I am drawn to the climbing in Yosemite, especially on El Cap, as if it produced its own gravity.
Walker Emerson has spent more days on El Capitan than he can count. He has climbed the massive granite cliff from bottom to top 15 times, free climbed it twice, and spent endless days working on various routes and supporting his friends.
In this week’s Climber Spotlight, Walker tells us about the early days of his climbing career, the importance of being a well-rounded climber, and his captivation with El Cap.
I have been climbing off and on since I was little kid. But it wasn’t until my freshman year of college at the Museum School in Boston, that a cold, depressing city forced me into climbing all the time. I visited all the local crags, and bouldered when I couldn’t find someone to go with.
One time I bought a mini traxion at REI. Thinking I knew how to use it, I set up a rope at a crag in central Massachusetts. With no one around I climbed halfway up, grew tired, and had no choice but to let go. I swung into space out of reach from the wall. Stranded, I struggled to release the traxion from the rope. Finally, a hiker came by and swung me into the wall, and then I was able to finish the climb.
I enjoy all types of climbing.
I love to go bouldering one day and route climbing the next, it makes it easy to stay psyched and try hard. It also makes it easy to climb a lot. Climbing only one particular style can be restricting. If you must rest to recover your skin and muscles for just 5 moves, that is a lot of time wasted that you could be progressing other aspects of climbing, which in turn will make you a smarter, well rounded, stronger climber.
Watch Walker on the first ascent of a boulder problem in Yosemite he named Mufasa:
I am drawn to climbing in Yosemite, and especially on El Cap, as if it produced its own gravity. Climbing here gives me fulfillment on a long term scale. Although, cutting your tips on the granite crystals, or scraping your body up wide cracks is not my favorite thing to do. The amount of work that goes into sending a project here is huge, and that feeling resonates strongly during and after working hard for a goal.
My advice to climbers of all ability levels is the same—mix it up. Maybe what you’re lacking at the rest on your sport project is a hand jam, or perhaps a crimp on the face to nudge you past that final section of offwidth.
My proudest moment in climbing was when I bolted a route right up the middle of Oliana with my friend Sam Ellias. It was incredible to see this project come to life. Sacrificing energy and climbing time, we worked hard to make this route the best we could. Check it out! It’s called American Hustle (5.14b).
A not so proud moment in climbing would have to be a time I sent a boulder problem that someone else had found and was still working on. And to top it off, I called it Cry Baby … not so nice.

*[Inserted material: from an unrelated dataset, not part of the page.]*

-0.064 0.270", "N -2.649 -0.856 -1.100", "N -2.677 -0.080 1.843", "N -0.407 -0.834 0.478", "Si 1.916 0.476 0.282", "N 0.821 1.814 1.074", "N 2.580 -1.185 -0.451", "N 1.381 0.934 -1.341", "F 1.920 -0.312 1.759", "O 3.420 1.201 0.508", "O -0.694 1.125 3.541", "O -0.416 -0.579 -2.901", "O 0.622 -2.872 -1.853", "H -1.861 1.895 -1.101", "H -2.394 2.277 0.434", "H -3.506 -0.461 -1.489", "H -2.725 -1.874 -1.082", "H -3.540 0.452 1.968", "H -2.790 -0.991 2.290", "H 3.702 1.792 -0.203", "H 0.557 1.601 2.050", "H -0.084 1.934 0.571", "H 1.869 -1.807 -0.879", "H 3.066 -1.734 0.263", "H 1.013 1.880 -1.442", "H 2.096 0.810 -2.060", "H 0.246 -2.115 -2.372", "H -0.358 0.413 4.107", "H -1.408 0.699 3.000", "H 0.177 -0.028 -2.318", "H 1.297 2.721 1.076", "H -0.198 -1.135 1.429", "H -1.262 -0.644 -2.394", "H 3.269 -1.004 -1.189", "H -0.232 -1.622 -0.145", "H 1.064 -3.440 -2.501"], "the products' complex": ["N 2.655 -0.124 0.777", "Si 1.509 1.162 0.555", "N 2.133 2.776 0.618", "N 0.319 0.863 1.780", "N 0.708 1.107 -0.974", "Si -1.568 -1.968 -0.136", "N -0.465 -3.518 -0.487", "N -1.297 -1.378 -1.713", "N -2.809 -0.500 0.219", "F -2.811 -2.993 0.208", "O -0.647 -1.637 1.185", "O -0.289 4.393 0.642", "O 2.147 -2.339 -0.929", "O -1.805 2.210 -0.504", "H 3.609 0.066 0.466", "H 2.301 -1.572 -0.314", "H 2.658 3.033 1.455", "H 2.649 3.109 -0.199", "H 0.671 0.712 2.727", "H -0.449 1.534 1.829", "H -0.401 -0.696 1.426", "H 1.133 1.632 -1.739", "H -0.435 -4.143 0.324", "H -1.796 -0.587 -2.110", "H -0.786 -1.892 -2.425", "H 0.513 -3.217 -0.670", "H -2.428 0.446 0.032", "H 0.409 0.192 -1.321", "H -0.923 3.750 0.265", "H 0.566 3.897 0.649", "H -3.111 -0.507 1.198", "H -0.777 -4.084 -1.282", "H -2.235 2.453 -1.337", "H 2.925 -2.905 -0.820", "H -0.913 1.841 -0.765", "H 2.702 -0.537 1.711", "H -3.663 -0.578 -0.342"], "saddle 9": ["N 0.877 -2.803 -2.560", "Si -0.092 -2.145 -1.326", "N -1.586 -1.341 -1.585", "N -0.400 -3.341 -0.151", "N 0.939 -0.802 -0.684", "Si 0.806 0.267 0.985", "N 0.643 1.188 2.705", "N -1.112 0.482 0.717", "N 0.319 -1.374 1.974", "F 2.401 -0.182 1.369", "O 1.182 1.680 0.206", "O 0.557 1.666 -2.126", "O 0.216 3.870 1.273", "O -1.819 2.582 -1.336", "H 0.586 -3.655 -3.037", "H 1.421 -2.206 -3.181", "H -2.418 -1.913 -1.733", "H -1.610 -0.541 -2.218", "H 0.151 -4.197 -0.126", "H -1.340 -3.495 0.209", "H 1.912 -1.126 -0.676", "H -0.002 0.789 3.396", "H 0.351 2.164 2.552", "H -1.678 0.466 1.571", "H -1.510 -0.236 0.081", "H 0.165 -2.194 1.356", "H 1.080 -1.630 2.609", "H 0.583 3.063 0.792", "H 1.180 2.164 -2.674", "H 0.914 1.739 -0.988", "H -0.527 -1.302 2.549", "H 1.560 1.232 3.160", "H 0.930 -0.058 -1.414", "H -0.691 3.960 0.946", "H -1.311 1.377 0.243", "H -0.935 2.324 -1.726", "H -1.744 3.530 -1.155"], "intermediate 8": ["N -2.673 -0.340 -0.447", "Si -2.086 1.041 -1.273", "N -2.017 0.640 -2.915", "N -2.775 2.596 -1.162", "N -0.470 1.276 -0.460", "Si 0.992 -0.044 -0.297", "N 2.621 -1.168 -0.349", "N 2.200 1.417 0.262", "N -0.035 -1.511 -1.041", "F 1.383 0.387 -1.904", "O 0.621 -0.458 1.243", "O -1.678 -0.169 2.437", "O 2.452 0.056 3.023", "O 0.562 -3.041 1.727", "H -3.559 -0.745 -0.746", "H -2.589 -0.360 0.574", "H -1.840 -0.306 -3.243", "H -1.838 1.335 -3.634", "H -3.647 2.797 -1.648", "H -2.707 3.142 -0.305", "H -0.654 1.569 0.509", "H 3.309 -0.849 -1.039", "H 3.089 -1.181 0.563", "H 1.710 2.284 0.501", "H 2.896 1.669 -0.446", "H -1.050 -1.351 -0.882", "H 0.177 -2.387 -0.553", "H 2.959 -0.759 3.147", "H -1.713 0.739 2.770", "H -0.780 -0.247 1.976", "H 0.102 -1.668 -2.044", "H 2.434 -2.150 -0.574", "H -0.065 2.106 -0.908", "H 1.717 -0.188 2.368", "H 2.704 1.149 1.118", "H 0.566 -2.044 1.577", "H -0.319 -3.238 2.077"], "saddle 10": ["N -0.025 2.421 0.912", "Si 1.383 2.062 -0.020", "N 0.948 2.546 -1.627", "N 2.926 2.729 0.305", "N 1.477 0.332 0.087", "Si -0.826 -0.977 -0.882", "N -1.831 0.658 -0.672", "N 0.321 -2.510 -1.267", "N 0.016 -0.124 -2.350", "F -2.057 -1.682 -1.716", "O -0.864 -1.306 0.676", "O -2.973 -2.670 1.605", "O -0.922 0.233 2.845", "O 0.908 -2.767 2.012", "H -0.304 3.396 1.018", "H -0.175 1.914 1.789", "H 1.681 2.844 -2.270", "H 0.129 3.142 -1.745", "H 3.114 3.714 0.125", "H 3.473 2.397 1.098", "H 1.225 -0.088 0.980", "H -2.151 1.117 -1.531", "H -2.672 0.447 -0.126", "H 1.284 -2.365 -0.943", "H 0.375 -2.792 -2.252", "H 0.291 0.878 -2.176", "H -0.619 -0.126 -3.160", "H -0.407 -0.275 3.488", "H -3.173 -2.266 2.462", "H -2.192 -2.155 1.259", "H 0.879 -0.576 -2.668", "H -1.300 1.369 -0.116", "H 2.338 -0.101 -0.245", "H -0.904 -0.321 2.013", "H -0.029 -3.321 -0.747", "H 0.229 -2.242 1.498", "H 0.426 -3.539 2.342"]}, "notes_on_the_results": {"doubts": ["The barrier starts from an adduct in which another NH₂ has taken a proton. That NH₃ would probably leave first, which the search didn't allow, so the barrier probably overstates how slowly the site reacts, and the highest level is the better guide."]}, "run_times": ["search by a learned potential (OrbMol-v2) plus a model of solvation (37 atoms): 1,039 s on 32 vCPUs (AMD EPYC).", "convergence of saddles, with the descents to their ends, by B3LYP-D4 in C-PCM water, in PySCF, 18 runs (37 atoms): 425 to 1,349 s each on 16 vCPUs (AMD EPYC, Intel Xeon).", "relaxation of the lowest candidates by B3LYP-D4 in C-PCM water, in PySCF, 14 runs (37 atoms): 56 to 996 s each on 16 vCPUs (AMD EPYC, Intel Xeon).", "vibrations by B3LYP-D4 in C-PCM water, in PySCF, 20 runs (37 atoms): 998 to 2,172 s each on 32 vCPUs (AMD EPYC, Intel Xeon).", "def2-TZVPD single points in PySCF, in four functionals in SMD water, and in ωB97M-V also in C-PCM and a vacuum, 27 runs (37 atoms): 912 to 1,668 s each on 8 vCPUs (AMD EPYC, Intel Xeon).", "search by a learned potential (OrbMol-v2) plus a model of solvation, 4 runs (11 to 22 atoms): 122 to 392 s each on 16 vCPUs (AMD EPYC).", "relaxation of the lowest candidates by B3LYP-D4 in C-PCM water, in PySCF (22 atoms): 317 s on 8 vCPUs (AMD EPYC).", "vibrations by B3LYP-D4 in C-PCM water, in PySCF (22 atoms): 383 s on 16 vCPUs (AMD EPYC).", "relaxation of the lowest candidates by B3LYP-D4 in C-PCM water, in PySCF, 4 runs (2 to 15 atoms): 12 to 165 s each on 4 vCPUs (AMD EPYC, Intel Xeon).", "vibrations by B3LYP-D4 in C-PCM water, in PySCF, 4 runs (2 to 15 atoms): 7 to 311 s each on 4 vCPUs (AMD EPYC).", "search by a learned potential (OrbMol-v2) plus a model of solvation (2 atoms): 11 s on 4 vCPUs (AMD EPYC).", "def2-TZVPD single points in PySCF, in four functionals in SMD water, and in ωB97M-V also in C-PCM and a vacuum, 5 runs (2 to 22 atoms): 11 to 472 s each on 4 vCPUs (AMD EPYC)."]}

0.3333, 0.3494], ["Ga", 0.8333, 0.6667, 0.3494], ["Ga", 0.8333, 0.1667, 0.3494], ["N", 0.1667, 0.6667, 0.3368], ["N", 0.3333, 1.0, 0.3368], ["N", 0.1667, 0.1667, 0.3368], ["N", 0.3333, 0.5, 0.3368], ["N", 0.5, 0.8333, 0.3368], ["N", 0.5, 0.3333, 0.3368], ["N", 0.6667, 0.6667, 0.3368], ["N", 0.8333, 1.0, 0.3368], ["N", 0.6667, 0.1667, 0.3368], ["N", 0.8333, 0.5, 0.3368], ["N", 0.0, 0.8333, 0.3368], ["N", 1.0, 0.3333, 0.3368], ["H", 0.3333, 1.0, 0.3166], ["H", 0.1667, 0.1667, 0.3166], ["H", 0.3333, 0.5, 0.3166], ["H", 0.5, 0.8333, 0.3166], ["H", 0.6667, 0.6667, 0.3166], ["H", 0.6667, 0.1667, 0.3166], ["H", 0.8333, 0.5, 0.3166], ["H", 0.0, 0.8333, 0.3166], ["H", 1.0, 0.3333, 0.3166], ["Ga", 0.9998, 0.4977, 0.0007], ["Ga", 0.164, 0.8282, 0.0017], ["Ga", 0.0005, 0.9986, 0.0016], ["Ga", 0.1683, 0.3321, 0.9993], ["Ga", 0.3344, 0.6683, 0.0014], ["Ga", 0.3356, 0.1687, 0.9975], ["Ga", 0.5021, 0.5011, 0.0002], ["Ga", 0.6676, 0.8355, 0.0017], ["Ga", 0.5028, 1.0, 0.9994], ["Ga", 0.6672, 0.332, 0.9993], ["Ga", 0.8336, 0.6643, 0.0002], ["Ga", 0.8356, 0.1664, 0.0002], ["N", 0.1652, 0.6626, 0.0137], ["N", 0.3335, 0.9996, 0.0109], ["N", 0.1695, 0.1644, 0.0123], ["N", 0.3358, 0.5014, 0.0123], ["N", 0.5011, 0.8354, 0.0136], ["N", 0.5009, 0.3328, 0.0123], ["N", 0.6693, 0.6689, 0.0126], ["N", 0.8357, 0.0017, 0.0133], ["N", 0.668, 0.1666, 0.0125], ["N", 0.8329, 0.4977, 0.013], ["N", 0.9986, 0.8306, 0.0132], ["N", 0.0016, 0.3323, 0.0126], ["Ga", 0.1661, 0.6656, 0.0519], ["Ga", 0.3339, 0.001, 0.0506], ["Ga", 0.1679, 0.1667, 0.051], ["Ga", 0.3336, 0.5, 0.0511], ["Ga", 0.5001, 0.8341, 0.0517], ["Ga", 0.5001, 0.3329, 0.0509], ["Ga", 0.6671, 0.6668, 0.0514], ["Ga", 0.8338, 0.0008, 0.0517], ["Ga", 0.6669, 0.167, 0.0511], ["Ga", 0.833, 0.4993, 0.0513], ["Ga", 0.9993, 0.8326, 0.0517], ["Ga", 0.0004, 0.3332, 0.0512], ["N", 0.0, 0.5, 0.064], ["N", 0.1667, 0.8333, 0.064], ["N", 0.0, 0.0, 0.064], ["N", 0.1667, 0.3333, 0.064], ["N", 0.3333, 0.6667, 0.064], ["N", 0.3333, 0.1667, 0.064], ["N", 0.5, 0.5, 0.064], ["N", 0.6667, 0.8333, 0.064], ["N", 0.5, 0.0, 0.064], ["N", 0.6667, 0.3333, 0.064], ["N", 0.8333, 0.6667, 0.064], ["N", 0.8333, 0.1667, 0.064], ["Ga", 0.0, 0.5, 0.1027], ["Ga", 0.1667, 0.8333, 0.1027], ["Ga", 0.0, 0.0, 0.1027], ["Ga", 0.1667, 0.3333, 0.1027], ["Ga", 0.3333, 0.6667, 0.1027], ["Ga", 0.3333, 0.1667, 0.1027], ["Ga", 0.5, 0.5, 0.1027], ["Ga", 0.6667, 0.8333, 0.1027], ["Ga", 0.5, 0.0, 0.1027], ["Ga", 0.6667, 0.3333, 0.1027], ["Ga", 0.8333, 0.6667, 0.1027], ["Ga", 0.8333, 0.1667, 0.1027], ["N", 0.1667, 0.6667, 0.1154], ["N", 0.3333, 1.0, 0.1154], ["N", 0.1667, 0.1667, 0.1154], ["N", 0.3333, 0.5, 0.1154], ["N", 0.5, 0.8333, 0.1154], ["N", 0.5, 0.3333, 0.1154], ["N", 0.6667, 0.6667, 0.1154], ["N", 0.8333, 1.0, 0.1154], ["N", 0.6667, 0.1667, 0.1154], ["N", 0.8333, 0.5, 0.1154], ["N", 0.0, 0.8333, 0.1154], ["N", 1.0, 0.3333, 0.1154], ["Ga", 0.1667, 0.6667, 0.1541], ["Ga", 0.3333, 1.0, 0.1541], ["Ga", 0.1667, 0.1667, 0.1541], ["Ga", 0.3333, 0.5, 0.1541], ["Ga", 0.5, 0.8333, 0.1541], ["Ga", 0.5, 0.3333, 0.1541], ["Ga", 0.6667, 0.6667, 0.1541], ["Ga", 0.8333, 1.0, 0.1541], ["Ga", 0.6667, 0.1667, 0.1541], ["Ga", 0.8333, 0.5, 0.1541], ["Ga", 0.0, 0.8333, 0.1541], ["Ga", 1.0, 0.3333, 0.1541], ["N", 0.0, 0.5, 0.1668], ["N", 0.1667, 0.8333, 0.1668], ["N", 0.0, 0.0, 0.1668], ["N", 0.1667, 0.3333, 0.1668], ["N", 0.3333, 0.6667, 0.1668], ["N", 0.3333, 0.1667, 0.1668], ["N", 0.5, 0.5, 0.1668], ["N", 0.6667, 0.8333, 0.1668], ["N", 0.5, 0.0, 0.1668], ["N", 0.6667, 0.3333, 0.1668], ["N", 0.8333, 0.6667, 0.1668], ["N", 0.8333, 0.1667, 0.1668], ["Ga", 0.0, 0.5, 0.2055], ["Ga", 0.1667, 0.8333, 0.2055], ["Ga", 0.0, 0.0, 0.2055], ["Ga", 0.1667, 0.3333, 0.2055], ["Ga", 0.3333, 0.6667, 0.2055], ["Ga", 0.3333, 0.1667, 0.2055], ["Ga", 0.5, 0.5, 0.2055], ["Ga", 0.6667, 0.8333, 0.2055], ["Ga", 0.5, 0.0, 0.2055], ["Ga", 0.6667, 0.3333, 0.2055], ["Ga", 0.8333, 0.6667, 0.2055], ["Ga", 0.8333, 0.1667, 0.2055], ["N", 0.1667, 0.6667, 0.2181], ["N", 0.3333, 1.0, 0.2181], ["N", 0.1667, 0.1667, 0.2181], ["N", 0.3333, 0.5, 0.2181], ["N", 0.5, 0.8333, 0.2181], ["N", 0.5, 0.3333, 0.2181], ["N", 0.6667, 0.6667, 0.2181], ["N", 0.8333, 1.0, 0.2181], ["N", 0.6667, 0.1667, 0.2181], ["N", 0.8333, 0.5, 0.2181], ["N", 0.0, 0.8333, 0.2181], ["N", 1.0, 0.3333, 0.2181], ["H", 0.3333, 1.0, 0.2383], ["H", 0.1667, 0.1667, 0.2383], ["H", 0.3333, 0.5, 0.2383], ["H", 0.5, 0.8333, 0.2383], ["H", 0.6667, 0.6667, 0.2383], ["H", 0.6667, 0.1667, 0.2383], ["H", 0.8333, 0.5, 0.2383], ["H", 0.0, 0.8333, 0.2383], ["H", 1.0, 0.3333, 0.2383], ["O", 0.3376, 0.708, 0.9662], ["Nb", 0.2879, 0.3679, 0.88], ["O", 0.6731, 0.0393, 0.6934], ["O", 0.8156, 0.4463, 0.6883], ["O", 0.3119, 0.1197, 0.6537], ["O", 0.1302, 0.6787, 0.7925], ["O", 0.8361, 0.1375, 0.5929], ["O", 0.1579, 0.6773, 0.9215], ["O", 0.1333, 0.1221, 0.9229], ["O", 0.6832, 0.1658, 0.9252], ["O", 0.8013, 0.8738, 0.6284], ["O", 0.4163, 0.4483, 0.851], ["Nb", 0.0657, 0.4402, 0.8686], ["Nb", 0.3293, 0.8075, 0.938], ["O", 0.8132, 0.2619, 0.7294], ["O", 0.9298, 0.4983, 0.8751], ["O", 0.8289, 0.165, 0.9631], ["O", 0.1667, 0.3223, 0.9642], ["Ga", 0.9876, 0.8136, 0.6111], ["Nb", 0.7694, 0.2385, 0.6943], ["O", 0.9269, 0.2571, 0.6777], ["Nb", 0.0194, 0.5984, 0.7634], ["O", 0.6194, 0.3723, 0.745], ["Nb", 0.478, 0.974, 0.7016], ["O", 0.4784, 0.987, 0.735], ["O", 0.0949, 0.4402, 0.7717], ["Nb", 0.3997, 0.5108, 0.7666], ["Nb", 0.1552, 0.9633, 0.6746], ["Ga", 0.9076, 0.0489, 0.6113], ["O", 0.3074, 0.8308, 0.6405], ["O", 0.9939, 0.5127, 0.5896], ["O", 0.9814, 0.4853, 0.9636], ["Ga", 0.8494, 0.4667, 0.6112], ["O", 0.1456, 0.8222, 0.5912], ["O", 0.5195, 0.5089, 0.5918], ["O", 0.0891, 0.4679, 0.8329], ["O", 0.3959, 0.7683, 0.6952], ["O", 0.9719, 0.3418, 0.9132], ["O", 0.4273, 0.1887, 0.8343], ["Nb", 0.2501, 0.6087, 0.7089], ["O", 0.9743, 0.9639, 0.9655], ["O", 0.3178, 0.3425, 0.7447], ["O", 0.8395, 0.489, 0.9238], ["O", 0.3124, 0.9672, 0.9349], ["Ga", 0.2126, 0.1487, 0.6255], ["O", 0.8181, 0.983, 0.9198], ["O", 0.3542, 0.6001, 0.7389], ["O", 0.3449, 0.1859, 0.5949], ["O", 0.6179, 0.3797, 0.8665], ["O", 0.6259, 0.8118, 0.5868], ["Nb", 0.0001, 0.6628, 0.9405], ["Ga", 0.1794, 0.5458, 0.8023], ["O", 0.651, 0.4463, 0.806], ["Nb", 0.8621, 0.3271, 0.9392], ["O", 0.0089, 0.9873, 0.5908], ["O", 0.8172, 0.6993, 0.5906], ["Nb", 0.944, 0.2652, 0.7566], ["Nb", 0.9534, 0.5792, 0.6674], ["O", 0.5891, 0.5857, 0.7667], ["O", 0.4595, 0.9715, 0.5914], ["O", 0.0914, 0.9515, 0.6359], ["O", 0.5272, 0.3255, 0.9223], ["Nb", 0.3073, 0.8184, 0.6065], ["O", 0.1209, 0.0803, 0.6956], ["Nb", 0.7772, 0.534, 0.8805], ["Nb", 0.4773, 0.3674, 0.823], ["O", 0.3573, 0.1937, 0.9607], ["Ga", 0.2699, 0.2832, 0.9425], ["Ga", 0.4767, 0.2658, 0.6691], ["O", 0.5003, 0.6438, 0.6316], ["Nb", 0.7109, 0.4935, 0.7686], ["Nb", 0.976, 0.9651, 0.9299], ["O", 0.9062, 0.4079, 0.6406], ["O", 0.0087, 0.768, 0.6778], ["O", 0.3827, 0.3081, 0.6942], ["O", 0.5309, 0.5122, 0.964], ["O", 0.8681, 0.1385, 0.7801], ["O", 0.5913, 0.3706, 0.6423], ["O", 0.3567, 0.5907, 0.7953], ["O", 0.2404, 0.545, 0.8801], ["O", 0.0937, 0.2809, 0.8713], ["Nb", 0.4894, 0.1458, 0.9331], ["O", 0.5181, 0.0112, 0.9624], ["O", 0.3019, 0.2096, 0.8798], ["Nb", 0.6621, 0.7176, 0.6112], ["O", 0.819, 0.6711, 0.86], ["O", 0.1258, 0.7789, 0.9662], ["O", 0.6922, 0.5947, 0.9113], ["O", 0.3697, 0.3567, 0.7956], ["O", 0.1119, 0.5854, 0.6796], ["O", 0.4709, 0.102, 0.8973], ["O", 0.9828, 0.7995, 0.9203], ["Nb", 0.3183, 0.4904, 0.6167], ["O", 0.5646, 0.1831, 0.687], ["O", 0.3414, 0.346, 0.6306], ["O", 0.0473, 0.1799, 0.6327], ["O", 0.6773, 0.3677, 0.5926], ["O", 0.1881, 0.477, 0.6399], ["O", 0.6663, 0.8676, 0.9659], ["O", 0.2066, 0.3765, 0.5891], ["O", 0.5036, 0.8625, 0.9211], ["O", 0.3258, 0.6638, 0.5921], ["O", 0.9158, 0.6395, 0.6312], ["Ga", 0.0149, 0.3224, 0.6458], ["O", 0.8918, 0.661, 0.7581], ["Nb", 0.2242, 0.2737, 0.7127], ["Nb", 0.6531, 0.4925, 0.9417], ["Nb", 0.6736, 0.9855, 0.94], ["O", 0.67, 0.3301, 0.9622], ["O", 0.0471, 0.2163, 0.7342], ["O", 0.8286, 0.6349, 0.9636], ["O", 0.1204, 0.6275, 0.7313], ["Ga", 0.4584, 0.2031, 0.8702], ["O", 0.8576, 0.4279, 0.7723], ["Ga", 0.5086, 0.3456, 0.6103], ["O", 0.3352, 0.4108, 0.9156], ["O", 0.2913, 0.9523, 0.6931], ["O", 0.2198, 0.4295, 0.698]]}, "definitions": "The barrier for holes is the channel's valence edge less the insulator's, and that for electrons is the insulator's conduction edge less the channel's. By our own rule, the glass's valence edge passes over one filled level for every 20 anions, which in oxides usually puts it 0.2 to 0.7 eV under the highest, and with nitrogen can put it further. Its conduction edge passes over up to as many empty levels that are spread over fewer than ten atoms.", "run_times": ["r²SCAN and HSE06 on the channel's crystal (4 atoms): 11 s on 16 vCPUs (Intel Xeon).", "melt, quench and vibrations of the glass with PET-MAD, 6 runs (96 atoms): 2,056 to 3,158 s each on 4 vCPUs (AMD EPYC).", "r²SCAN relaxation of the glass in the DFT code, 6 runs (96 atoms): 209 to 588 s each on 16 vCPUs (AMD EPYC, Intel Xeon).", "levels of the glass in the DFT code, once with HSE06 and twice with dielectric-dependent PBE0, 6 runs (96 atoms): 271 to 577 s each on 16 vCPUs (AMD EPYC, Intel Xeon).", "melt and quench of the insulator on the channel with PET-MAD, 10 runs (286 atoms): 802 to 1,728 s each on 16 vCPUs (AMD EPYC, Intel Xeon).", "r²SCAN relaxation of the stack in the DFT code, 10 runs (376 atoms): 570 to 1,506 s each on 16 vCPUs (Intel Xeon)."]}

Right now, I’m the most psyched on sending some old classic 5.13 trad routes here in California. I have also been working on El Corazon on El Cap, with 30 difficult pitches, five 5.12s, and five 5.13s. I have climbed every crux pitch and have sent two of the .13s and one hung one of the hardest.
When Walker Emerson isn’t climbing outside, he sets routes at Planet Granite Climbing and Fitness. We send a big thank you to Walker for sharing his thoughts, and we wish him the best of luck in his summer granite adventures!